I’m with you. I don’t think it’s fair that my performance as an educator will be tied to whether or not one of my precious students passes a fifth grade reading test when she is reading on a first grade level. (We’ve been working on phonics during our lunch times together; b-a-t, stretch out each sound, tap it out, put them together… good job, that’s “bat!” Now let’s try another…) I don’t think it’s fair to assess how effective I am in my classroom when I have students who break down into tears because they miss their dad who’s passed away, or a loved one has gone to jail, or their mother is too busy working three jobs to help them with their homework. I refuse to say, “Buck up, buttercup, you’ve got to work harder on this long division.” Sometimes, I put the math away and bring out the hugs and a piece of bubble gum instead. (Hopefully an administrator won’t pop in for a walk-through during one of those moments, or I’ll have documentation that I’m ineffective.)
HOWEVER, these are the exact reasons I refuse to quit teaching. My students need an educator who sees all these crazy shifts in education but still stands as a rock for her students. When times in education are changing – and when times in my students’ lives are changing – they need someone strong to whom they can cling. They need a rock in the storm. They need a shelter to help them weather all the winds of change that blow their way. And I honestly, truly, completely believe that God has created me to be that safe place.
No matter how tough educational mandates may be, they are likely harder on my students. I cannot allow testing requirements, TEM (teacher effectiveness measure) scores, or changes in standards to sway me from my goal. And my goal is to teach children. I don’t teach standards. I don’t teach to tests. I don’t even teach novels or math concepts. No, this lady right here teaches CHILDREN.
I know the pressure – it stares me in the face every day. I have to prepare my children for the fifth grade end-of-year test. I also have to prepare my students for middle school. Those pressures do weigh heavily on me. BUT I cannot change course. I cannot let it affect me. I cannot let the pressures of teaching make me less effective. And I don’t mean “effective” by my administration’s standards (though I do hope they think I do a good job). I mean effective by my students’ standards.

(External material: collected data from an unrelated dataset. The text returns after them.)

Q: What does ML-r2SCAN give for Sr8Hf5Si8O34 in C2 (temperature: 300)?
A: The Tr(κ_L)/3 of the isotopically pure material at room temperature (BTE, r2SCAN functional) is 1.64 W/(m·K).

| crystal | functional | remark | result |
|---|---|---|---|
| β-(AlxGa1−x)2O3 (x = 0.25)/β-(AlxGa1−x)2O3 (x = 0.625) on β-Ga2O3(001) | an ML model of a dielectric-dependent hybrid+SOC | this method failed a lab check | electron barrier from the first layer into the second 0.7 eV |
| monolayer MoSSe (S side down) on Ti(0001) | ML-r2SCAN+rVV10 | - | unrelaxed work of separation 3.1 J/m² |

Neural-network predictions for known or invented materials.

At the ML-r2SCAN level, Sr2Rh2Si [C2/c] shows a R at λ = 550 nm of 49.3 %.
According to ML-r2SCAN, La4RuCu2 [R-3m] has a R at λ = 550 nm of 54.4 %.
According to ML-r2SCAN, Sr6Sc6Al3Zn4In8Ga3 [C2] has a R at λ = 550 nm of 55.4 %.
At the ML-r2SCAN level, LaZr2Rh3 [P4/mmm] shows a R at λ = 550 nm of 46.4 %.
According to ML-r2SCAN, SrRh2Sn2 [Fddd] has a R at λ = 550 nm of 43.0 %.
At the ML-r2SCAN level, Mn8Zn10Ga5Ni14Ag [P4/mmm] shows a R at λ = 550 nm of 49.9 %.
At the ML-r2SCAN level, VZnCoGe [C2/m] shows a R at λ = 550 nm of 52.6 %.
At the ML-r2SCAN level, Sc5TaNi2Pt4 [C2/c] shows a R at λ = 550 nm of 52.3 %.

Predictions of a model fitted to DFT for known or invented materials:

crystal; method; remark; mass density ρ_m [g cm⁻³]
Hf16.5La11.4Al8.8O63.3 glass; ML-r²SCAN+rVV10; a learned potential made the glass; 7.1
Sn20.8Ti17.7O30.8N30.8 glass; ML-r²SCAN+rVV10; a learned potential made the glass; 5.5
amorphous Ta55Hf29Al16 oxide; ML-r²SCAN+rVV10; a learned potential made the glass; 7.6
Lu22.4La17.6O60 glass; ML-r²SCAN+rVV10; a learned potential made the glass; 7.8
Hf13.3Al13Ta7.9O65.8 glass; ML-r²SCAN+rVV10; a learned potential made the glass; 7.2
Hf11.6Al11Zr6.2Ta5.5O65.8 glass; ML-r²SCAN+rVV10; a learned potential made the glass; 6.9
amorphous Fe65Co30Ta5; ML-r2SCAN; a learned potential made the glass; 8.7
amorphous As37Ga11In10Se42; ML-r²SCAN+rVV10; a learned potential made the glass; 4.9
Ta21.7Si5.2B2.4Sr1.2O69.5 glass; ML-r²SCAN+rVV10; a learned potential made the glass; 6.2
germanium-tellurium-selenium glass (28 at.% Ge, 34 at.% Te and 38 at.% Se); ML-r²SCAN+rVV10; a learned potential made the glass; 4.8
Hf28.2Y6.2O65.6 glass; ML-r²SCAN+rVV10; a learned potential made the glass; 8.8
amorphous Sb34Ge7Se59; ML-r²SCAN+rVV10; a learned potential made the glass; 5.0
amorphous Hf41Ba23Si20Al16 oxide; ML-r²SCAN+rVV10; a learned potential made the glass; 6.0
amorphous Bi34W33La25Te8 oxide; ML-r²SCAN+rVV10; a learned potential made the glass; 6.9
Zn18.1Si12In6.6Ga4.5O58.8 glass; ML-r²SCAN+rVV10; a learned potential made the glass; 4.7
Si31.5Ga4.7O51N12.8 glass; ML-r²SCAN+rVV10; a learned potential made the glass; 2.7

I saw a former student at the store today, and as soon as we made eye contact, a huge grin came upon his face. I taught him 6 years ago, but he immediately began to tell me how fifth grade was one of the best years of his life. His mom recognized me as well, and we were instantly transported back to the days when her son was just a scrawny ten-year-old boy in my class. Now he’s a tall, beefy ball player. I was honored that he remembered me, humbled by his mama’s sweet words to me, and blessed by our conversation in the checkout line. HE, the countless children I’ve taught in the past, and my students today are my fuel; when my energy tank seems low, they keep me going.
Yes, education is a crazy field. But to all my brothers and sisters in this career field, it’s probably not going to get better. My friends who have taught for twenty years or more tell me that education is like a pendulum. It swings back and forth. What was all new twenty years ago will swing back into popularity. What was all the rage in education 10 years ago has gone out… but just wait, we’ll see it again with a fancy new acronym. We can’t let change keep us from doing the jobs that our children NEED us to do.
Mrs. Natale, you seem like a passionate lady. Please don’t quit teaching. Your children need you. I think I’m a pretty good teacher, and I also think my children need me. America’s children need strong men and women to weather the craziness we call “teaching” and show up ready to defy all odds on a daily basis. Because we all know that the odds won’t always be in our favor, but if we can sustain our passion, we CAN defy those odds. I may be a little biased, but I think teachers are heroes. To all of my teacher friends who have felt this way in the past, please don’t quit. You never know which child sitting in your classroom is desperate for a hero. So suit up, friends. Your cape is calling.